The purpose of this project is to allow you to carry out a statistical analysis from start to finish. This project provides the opportunity to apply the principles you learn to an actual problem. Since the focus of STAT 318 is application of statistical methods, this project is the most important part of the class. You will be working independently on this project. This project must be related to Chapter 6 (multiple linear regression (with at least 4 predictors) with normal response.)
As such, this project paper will serve as a substitute for the final exam and account for 25% of your final grade. The following is a basic outline of what will be expected from this project.
Rubric for paper:
- (1) Research question and data set approval: 5 points
- (2) Project report and analysis: 85 points
- (3) Formatting of paper (correct grammar, clear and concise writing, etc. All math equations should be written using the equation editor in Word or in math type in TeX such as RMarkdown): 10 points
Total: 100 points
- Decide on a research question
- As we learn different methods, you will hopefully have ideas about how to apply them to problems you may be interested in. While this is one way to come up with a good research question, you may find the project more enjoyable if you first think of a topic you are interested in and then a question that can be answered using multiple regression (with *at least* 4 predictors).
- I need to approve your research question to ensure that you will be able to carry out the project.
- You may submit these early. I will give feedback as they come in.
- Collect data
- There are plenty of data sets available online. You can use the links below to find data sets. However, I highly recommend that you spend time finding a data set that you are interested in analyzing and not limiting yourself to the data sets from the links below. I also need the source for your data.
- Research paper
- (1) Introduction (1-2 paragraphs): State the research objectives. State any background information of the topic that is important to know.
- (2) Methodology (1-2 paragraphs): Describe in detail what the method is and why it is appropriate to use.
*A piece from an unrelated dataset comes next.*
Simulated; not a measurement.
{"formula": "Y2Au3Sn", "space_group": "Pmm2", "property": "relaxed structure and formation energy", "method": {"name": "r²SCAN", "program": "our DFT code", "known_error": "On alloys and other crystals with few anions or none in our tests, it missed measured formation enthalpies by 0.05 eV per atom and volumes by 1.5% on average. Its competing phases and elements may have used any of our builds. Put on one zero, their energies agreed within 0.13 meV per atom in nine of ten, but about one magnetic run in fifty ended in another state."}, "notes": ["A learned potential took the relaxation's first steps, and DFT finished it. No distortion of lower symmetry was looked for, except any that an order of spins or orbitals brings, so the crystal may be unstable against one.", "The values with spin–orbit coupling rest on a further run, with no atom moved. All the others leave it out. In our tests on six compounds, our DFT code and VASP differed by 0.01 eV per atom on average in the coupling's effect on the formation energy.", "The hull is built from a list of measured and predicted phases of these elements, in the same method. Most of those were relaxed by a learned potential and then loosely by DFT, which in a few left the potential's cell as it was.", "In our tests the cohesive energies of 22 transition metals missed by 0.4 eV per atom on average, and a compound carries its elements' errors in proportion.", "The states at the Fermi level are averaged over about 0.1 eV.", "A label such as Y1 counts that element's sites, in the structure's order.", "The formation energy is relative to hcp Y (ferromagnetic in r²SCAN, unlike the real metal; the moments lower that metal by about 40 meV per Y atom), fcc Au and grey Sn.", "Our list of phases has no other structure of this formula, so none was compared.", "r²SCAN puts grey tin, the reference for Sn, about 0.1 eV per atom too far below white tin, the metal (against the real difference in Mehl et al., arXiv:2010.07168). So a metal's formation energy can be about 0.1 eV too high for each Sn atom, as our fit to measured intermetallics also finds, with a wide scatter. That changes its energy above the hull only where elemental Sn is a competing phase."], "structure": {"cell": {"a": 3.519, "b": 4.631, "c": 8.266}, "sites": [["Y", "1a", 0, 0, 0], ["Y", "1b", 0, 0.5, 0.4538], ["Au", "1c", 0.5, 0, 0.3114], ["Au", "1c", 0.5, 0, 0.6398], ["Au", "1d", 0.5, 0.5, 0.1353], ["Sn", "1d", 0.5, 0.5, 0.8043]], "relaxed_in": "r²SCAN", "before_relaxation": {"source": "a guess, made by putting other elements into a known structure and scaling its cell", "space_group": "Pmm2", "cell": {"a": 3.587, "b": 4.575, "c": 8.194}, "sites": [["Y", "1a", 0, 0, 0], ["Y", "1b", 0, 0.5, 0.4643], ["Au", "1c", 0.5, 0, 0.317], ["Au", "1c", 0.5, 0, 0.6456], ["Au", "1d", 0.5, 0.5, 0.1418], ["Sn", "1d", 0.5, 0.5, 0.8093]]}}, "values": {"formation_energy_eV_per_atom": -0.853, "energy_above_hull_meV_per_atom": 88, "cohesive_energy_eV_per_atom": 4.48, "band_gap_eV": 0.0, "states_at_fermi_level_per_eV_per_atom": 0.43, "unenhanced_sommerfeld_coefficient_mJ_per_K2_per_mol_of_atoms": 1.02, "density_g_per_cm3": 10.94, "volume_Å3_per_atom": 22.45, "magnetic_order": "none", "formation_energy_with_spin_orbit_eV_per_atom": -0.877, "band_gap_with_spin_orbit_eV": 0.0, "states_at_fermi_level_with_spin_orbit_per_eV_per_atom": 0.43, "dimensions_of_bonding": 3, "is_polar": true, "nearest_neighbours_Å": {"Au–Sn": 2.69, "Au–Au": 2.71, "Y–Au": 3.12}, "neighbours": {"Y1": "8 Au (6 at 3.12 and 2 at 3.46 Å), 4 Sn at 3.33 Å and 2 Y at 3.52 Å", "Y2": "10 Au (4 at 3.14, 2 at 3.17 and 4 at 3.29 Å), 2 Sn at 3.39 Å and 2 Y at 3.52 Å", "Au1": "5 Au (1 at 2.71, 2 at 2.73 and 2 at 3.52 Å) and 6 Y (2 at 3.12 and 4 at 3.14 Å)", "Au2": "2 Sn at 2.69 Å, 1 Au at 2.71 Å and 6 Y (4 at 3.29 and 2 at 3.46 Å)", "Au3": "4 Au (2 at 2.73 and 2 at 3.52 Å), 1 Sn at 2.74 Å and 6 Y (4 at 3.12 and 2 at 3.17 Å)", "Sn": "3 Au (2 at 2.69 and 1 at 2.74 Å) and 6 Y (4 at 3.33 and 2 at 3.39 Å)"}, "shortest_distances_of_other_pairs_Å": {"Sn–Sn": 3.52}, "lowest_mixture_of_other_formulas": [{"formula": "YAu2", "space_group": "I4/mmm", "share_of_atoms": 0.5, "formation_energy_eV_per_atom": -0.919, "structure_is_from": "the Materials Project"}, {"formula": "YAuSn", "space_group": "F-43m", "share_of_atoms": 0.5, "formation_energy_eV_per_atom": -0.963, "structure_is_by_analogy": true}], "energy_above_that_mixture_meV_per_atom": 88}, "notes_on_the_results": {"notes": ["The YAuSn in the mixture lies 51 meV per atom below a measured form, which is in space group P6_3mc (COD 1510305).", "No lower state came from starting with parallel or opposed spins."]}, "run_times": {"relaxation_and_ground_state": ["The learned potential PET-MAD, first guess at the structure, which DFT may not use (6 atoms): 12 s on 4 vCPUs (AMD EPYC).", "Our DFT code, r²SCAN single point, 13 runs: from 8 s (6 atoms, 240 k-points, light settings) to 52 s (12 atoms, 140 k-points, spin-polarised, light settings) on 4 vCPUs (AMD EPYC), summing to 4.5 min.", "Our DFT code, r²SCAN single point (12 atoms, 144 k-points, spin-polarised, light settings): 18 s on 16 vCPUs (Intel Xeon).", "Our DFT code, r²SCAN relaxation (6 atoms, 288 k-points, 5 steps): 27 s on 4 vCPUs (AMD EPYC).", "Our DFT code, r²SCAN relaxation (6 atoms, 630 k-points, 5 steps): 17 s on 16 vCPUs (AMD EPYC).", "Our DFT code, r²SCAN single point with band energies (6 atoms, 336 k-points, bands at 285 k-points): 11 s on 16 vCPUs (AMD EPYC).", "Our DFT code, r²SCAN single point with density of states (6 atoms, 128 k-points, 1,024-point k-mesh for the density of states): 24 s on 4 vCPUs (AMD EPYC).", "Our DFT code, r²SCAN+SOC single point with density of states (6 atoms, 128 k-points, 1,024-point k-mesh for the density of states): 26 s on 16 vCPUs (AMD EPYC).", "Together these used 41 vCPU-minutes."]}}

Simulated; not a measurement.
{"formula": "BaSrPd2As4", "space_group": "Amm2", "property": "optical response and colour of a metal", "method": {"name": "r²SCAN", "program": "dft", "known_error": "In our tests on 21 metals, its reflectance near 633 nm missed the measured one by 4 percentage points in the median, but by 19 to 28 in copper, TiN and AuAl₂, and in an earlier test by 38 in VN."}, "notes": ["The spectrum is that of independent particles, without local fields or spin–orbit coupling. The free electrons' damping isn't calculated, but taken as 0.1 eV. The transitions between bands are smeared by 0.1 eV, and their lifetimes, which would smooth peaks and dips, are left out.", "A reflectance is a flat surface's at normal incidence, and the colour is that of its mirror reflection in daylight. They and ε are means over polarisations. The film is free-standing and has that mean ε, and the sunlight is AM1.5G. The sphere is far smaller than the wavelength, and a value for a range is a mean over photon energy. The dip is the lowest clear local minimum from 390 to 750 nm, and its place is only rough.", "The lowest plasmon is taken as the first energy at which ε₁ rises through zero with an ε₂ under 2, or under 5 if that zero is sharp. The strongest peak of energy loss can lie far higher. Over 8 eV ε₁ often grazes zero, so the plasmon can be many eV wide, and another zero could have counted. Its energy hasn't been tested against measurement."], "values": {"unscreened_plasma_energy_of_free_electrons_eV": 4.06, "least_unscreened_plasma_energy_over_polarisations_eV": 2.23, "polarisation_of_plasmon_and_onset": "along a", "lowest_plasmon_eV": 12.13, "interband_onset_eV": null, "reflectance_percent": {"450 nm": 32, "550 nm": 46, "633 nm": 55, "650 nm": 55}, "permittivity_at_633_nm": {"ε1": -3.0, "ε2": 9.4}, "dip_in_reflectance": {"wavelength_nm": 440, "reflectance_percent": 32}, "interband_ε2": {"0.5 eV": 62, "0.75 eV": 37, "1 eV": 23, "1.25 eV": 16, "1.5 eV": 12, "2 eV": 8.9, "3 eV": 7.6, "5 eV": 7.5}, "plasmonic_quality_−ε1/ε2_at_633_nm": 0.32, "colour_CIELAB": {"L*": 74, "a*": 4, "b*": 16, "C*": 16}, "sunlight_absorbed_by_an_opaque_piece_percent": 45, "daylight_through_a_10_nm_film_percent": 48, "width_of_hyperbolic_range_eV": 0.0, "absorption_of_a_small_sphere_in_water_um2_per_um3": {"400 to 700 nm": 25, "700 to 1350 nm": 7.0}, "mean_interband_ε2_from_800_to_2500_nm": 27}, "structure": {"cell": {"a": 4.622, "b": 4.623, "c": 17.142}, "sites": [["Ba", "2a", 0, 0, 0], ["Sr", "2b", 0.5, 0, 0.2124], ["Pd", "2a", 0, 0, 0.7896], ["Pd", "2b", 0.5, 0, 0.4186], ["As", "2a", 0, 0, 0.3548], ["As", "2a", 0, 0, 0.6436], ["As", "2b", 0.5, 0, 0.5705], ["As", "2b", 0.5, 0, 0.8517]], "relaxed_in": "r²SCAN", "starting_structure": "a calculated one from the Open Quantum Materials Database"}, "ground_state": {"method": "r²SCAN", "program": "dft", "energy_above_hull_meV_per_atom": 8, "magnetic_order": "none"}, "notes_on_the_results": {"notes": ["The free electrons' plasma energy is 4.06 eV (5.2 along a, 4.2 along b and 2.2 along c). The plasmon is given for light polarised along a, where the crystal conducts best. That polarisation's ε₁ first rises through zero at 3.18 eV, but with an ε₂ of 7.3 that is too damped to count as a plasmon. The lowest zero that is sharp, or has little loss, is the plasmon at 12.13 eV.", "For light polarised along a, the ε₂ of the transitions between bands is already over 1 at 0.3 eV, the lowest energy that is looked at, so no onset is given. A clear window, in which it stays under 1 just above the plasmon, is looked for only where the plasmon lies under 5 eV.", "At 633 nm, by axis, ε is −12 + 9.4i along a, −3.6 + 6.1i along b and 6.6 + 13i along c. Depending on the polarisation, it reflects 73% along a, 51% along b and 41% along c, a contrast of 32 points.", "Between 0.5 and 5 eV, a small sphere of it in water absorbs with its most prominent peak at 2.38 eV, where its cross-section for each volume is 31 μm² per μm³ and ε is −4.4 + 6.1i for the polarisation that absorbs most. By 5 eV that cross-section has risen further, to 51. The sphere's plasmon needs ε₁ near −3.5 and a small ε₂.", "From 0.68 eV to 3.17 eV, ε₁ is negative for one polarisation and positive for another, and that is the widest of several such stretches. But to count as hyperbolic it has to be larger in size than ε₂ in both, and no such range is 0.05 eV wide. Within that stretch it comes nearest at 1.52 eV, where ε is −19 + 16i along a, −8.0 + 8.8i along b and 7.7 + 12i along c."]}, "run_times": {"this_property": ["r²SCAN single point with independent-particle optics (8 atoms, 336 k-points, 168-point k-mesh for the optics, 131 bands, k·p interpolation between the k-points): 2.1 min on 4 vCPUs (AMD EPYC)."]}}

- (3) Results (multiple paragraphs): Answer your original research question by conducting a full analysis and discussing the results. Reports should address model assumptions, model selection (any additional forms or interactions?), model validation, final regression model, interpreting coefficients, providing confidence and prediction intervals. Provide any appropriate plots and tables to help summarize the results. Do NOT copy output from R as any tables you make should be formatted cleanly.
- (4) Discussion (~ 2 paragraphs): Summarize the study and the results. Were your results expected or surprising? Were there any problems with your data? Would a different method work better? Does your analysis raise additional questions that could be investigated? What are the strengths and weaknesses of your model?
- (5) References: Your entire analysis needs to be written in a report. This will need to be written like an essay that you would write for any other class. While I will be mostly grading your report on correct application of statistical principles, I will take points off for sloppy writing. You will need to make sure your equations are written in appropriate equation form (such as using the math editor in Word and math type in TeX). An important part of any statistical analysis is clearly communicating your results. I want to see you put in some effort to that end. There is no page length required because the page length may vary depending on plots and tables you may need to include, but the paper you submit should clearly answer and summarize the research question.
- R Code
- You will need to upload your R code with your final report. This code should be easy to follow, commented, and include all components of your analysis.